The case will hinge on whether or not the bank's directors complied with the Financial Services and Markets Act requirement to be open and honest about the bank's financial position in April 2008, or whether, as the group alleges, the directors "made recklessly optimistic statements which gave a grossly misleading impression of the underlying strength of the bank".

The group's lawyers will be asking to see two critical sets of documents: a record of meetings between the bank and the FSA following the acquisition of ABM Amro at the end of 2007, and the minutes of the RBS board meetings during that period. The group made a request for disclosure of such information a year ago and was declined. It cites a call made by Fred Goodwin to analysts on February 28 in which he reassured that the bank did not need to raise any cash, the injection one day later of $1 2billion into the bank from a secret Federal Reserve fund, and the bank's denial that the lifeline had been needed because the wholesale funding market had dried up.

"If they had positioned the issue as a capital recovery, the price would have been a hell of a lot lower," the adviser said. Shareholders were persuaded to buy in at 220p but within months lost 75% of their investments as the bank was rescued from the brink by a £45bn taxpayer bail-out.

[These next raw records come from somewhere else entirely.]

ML estimates for materials that may not exist.

[ML-r2SCAN+rVV10 with HSE06 band edges] Fe(110) contact to ML arsenene (remark: this method failed a lab check): electron barrier = 0.79 eV
[ML-r2SCAN with HSE06 band edges] orthorhombic RaTi2O5 [Pnma], interstitial Ti, in the growth that favours it most (remark: further charges may be stable): formation energy with Fermi level in mid gap = -2.02 eV
[ML-r2SCAN+U+rVV10] trigonal V4CrFeO13 [P3m1]: bulk modulus = 84 GPa
[an ML model of the study of adsorption in HSE06 (starting from r2SCAN's structures)] triclinic Sm4Mo2P2Se3O15 [P-1], (010) surface plane: adsorption energy of CO by HSE06 = -0.57 eV
[ML-HSE06 with spin–orbit coupling] GaSb/In0.3125Al0.6875As0.6875P0.3125 heterojunction, coherently strained to (001)-oriented GaP (remark: this method failed a lab check): hole barrier from the first layer into the second = 1.61 eV
[ML-DFT-r2SCAN] monoclinic ThHfN2 [P2/m]: plasma frequency = 4.73 eV
[ML-DFT-r2SCAN] tetragonal Fr2LiZn2AgSe2S2 [I-4m2]: shear modulus = 19.0 GPa
[ML-DFT-PBEsol] cubic Ba2Be9GaNi6 [I-43m]: bulk modulus = 94 GPa
[ML-r2SCAN with HSE06 band edges] Si(001)–PdSn4 interface (remark: this method failed a lab check): electron barrier = 0.61 eV
[ML-DFT-r2SCAN] orthorhombic Ce4VSi4Bi4 [Cmcm]: shear modulus = 38.8 GPa
[ML-DFT-r2SCAN] cubic Fe3Al [Pm-3m] (remark: without LO-TO splitting): top optical phonon = 373 cm-1
[ML-DFT-r2SCAN] S12Au5 [Fd-3m]: predicted band gap = 0.00 eV
[ML-r2SCAN+rVV10 with HSE06 band edges] Pnma Co2Si(100)/C2/c SrGa4O7(100) contact (remark: this method failed a lab check): electron barrier = 1.25 eV
[ML-DFT-r2SCAN] hexagonal HfTi4Ru5 [P6_3/mmc]: energy of formation = -0.74 eV/atom
[ML-HSE06 with spin–orbit coupling] In0.9375Al0.0625As0.875Sb0.125/GaAs heterojunction, coherently strained to (001)-oriented AlAs0.375P0.625 (remark: this method failed a lab check): hole barrier from the first layer into the second = 0.53 eV
[ML-r2SCAN with HSE06's shift] amorphous Si41Hf32Cr27 oxide (remark: a learned potential made the glass; this method failed a lab check): predicted Tauc gap = 4.12 eV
Zr (0001) contact to BaMoO₄ (001) by ML-r2SCAN+rVV10 with HSE06 band edges (remark: this method failed a lab check) → n-type Schottky barrier 0.67 eV
Fm-3m TiN(100) on P63mc AlP(11-20) by ML-r2SCAN+rVV10 with HSE06 band edges (remark: this method failed a lab check) → n-type Schottky barrier 0.97 eV
ZrSiS (001) contact to WO₃ (001) by ML-r2SCAN+rVV10 with HSE06 band edges (remark: this method failed a lab check) → n-type Schottky barrier -0.51 eV
Ag₃Sn (001) contact to Ca₂PI (0001) by ML-r2SCAN+rVV10 with HSE06 band edges (remark: this method failed a lab check) → n-type Schottky barrier 0.96 eV
Al (100) contact to CaMoO₄ (001) by ML-r2SCAN+rVV10 with HSE06 band edges (remark: this method failed a lab check) → n-type Schottky barrier 0.33 eV
TiB₂ (10-11) contact to rhombohedral MoS₂ (0001) by ML-r2SCAN+rVV10 with HSE06 band edges (remark: this method failed a lab check) → n-type Schottky barrier 0.49 eV
P63/mmc Mg(10-11) on P63mc AlN(11-20) by ML-r2SCAN+rVV10 with HSE06 band edges (remark: this method failed a lab check) → n-type Schottky barrier 2.57 eV
FeSn (0001) contact to hexagonal BN (0001) by ML-r2SCAN+rVV10 with HSE06 band edges (remark: this method failed a lab check) → n-type Schottky barrier 3.01 eV
TiGa₃ (112) contact to Sc₄C₃ (100) by ML-r2SCAN+rVV10 with HSE06 band edges (remark: this method failed a lab check) → n-type Schottky barrier 0.68 eV
Hf₂S (10-12) contact to PbS (100) by ML-r2SCAN+rVV10 with HSE06 band edges (remark: this method failed a lab check) → n-type Schottky barrier 0.07 eV
Hf (0001) contact to cubic La₂O₃ (110) by ML-r2SCAN+rVV10 with HSE06 band edges (remark: this method failed a lab check) → n-type Schottky barrier 0.82 eV
Ca (111) contact to La₂SiO₅ (10-1) by ML-r2SCAN+rVV10 with HSE06 band edges (remark: this method failed a lab check) → n-type Schottky barrier 1.25 eV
ML-r2SCAN+rVV10 predicts that Ge17Sb18S65 glass (remark: a learned potential made the glass) has a Young's modulus of 16.4 GPa.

crystal & theory & interface dipole [eV] \\
\hline
hexagonal Si3N4 (10-10) on GeHf2N4 (100) [Pn-3m], lattice match 2 & ML-r²SCAN+rVV10 & 1.0 \\
NaF (100) on HfGeO4 (001) & ML-r²SCAN+rVV10 & -2.1 \\
TaO2 (110) on KTbS2 (10-14) & ML-r²SCAN+rVV10 & 0.9 \\
P63/mmc BN(0001) on P4/nmm NdOCl(001) & ML-r²SCAN+rVV10 & -0.2 \\
PrHg (110) on Cu2ZnSnS4 (001), lattice match 3 & ML-r²SCAN+rVV10 & -1.4 \\
MoSi2 (110) on CsCl (110) & ML-r²SCAN+rVV10 & 1.6 \\
BaMoO4 (001) on Ca2Si (001) & ML-r²SCAN+rVV10 & 0.2 \\
Nb (100) on Rb2S (111) & ML-r²SCAN+rVV10 & 3.2 \\
La3TaO7 (001) on CaGa4O7 (100) & ML-r²SCAN+rVV10 & -1.2 \\
CaSnF6 (01-12) on Ba3P2O8 (0001) & ML-r²SCAN+rVV10 & 0.4 \\
NbRu (101) on SrH2 (100) & ML-r²SCAN+rVV10 & 1.6 \\
MoP (10-10) on Ag2BaGeS4 (100) & ML-r²SCAN+rVV10 & 0.6 \\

The rights issue prospectus used the end-of-year financial numbers for 2007, a year in which RBS had posted an impressive £8.9bn profit, but it ignored the first few months of ownership of ABN Amro, and the warning signs in the market, the group will claim. In October 2007 analysts studying the Barclays bid for ABN Amro had claimed that RBS risked destroying up to £15bn of value with the merger, while in January 2008 Bear Sterns had gone bust, inevitably impacting the valuation of RBS's investment bank in the US.

"The prospectus talks about historic capital ratios of between 4% and 5%, and the rest of the document talks about strengthening and improvement – giving the impression that the ratio is already above 4%," the adviser said. The group will seek to prove that in reality the core tier 1 ratio did slip below 4%, the regulatory minimum at the time, below which the bank was insolvent, and critically that the directors were aware of it.

"We will argue that at the most critical moment in the bank's financial history they did not update the numbers. As soon as the rights issue was away, profits collapsed."

The shareholders may have an ace up their sleeve when it comes to well-placed witnesses. "A lot of people are prepared to make themselves available," the adviser said. "A lot of staff took out loans to buy the shares and these are not happy people."

The action group, which is suing for £4bn, has incurred the extra expense of suing the directors partly because it believes the bank may settle rather than allow them to give evidence. The loss being claimed is simply the gap between the share price at the rights issue and the price today. The group is being closed to new members next week to enable it to lodge the writ before Christmas.

RBS says it has "substantial and credible legal and factual defences" . It has seen off two suits by US investors alleging defective information about the ABN Amro takeover, though these are subject to appeal.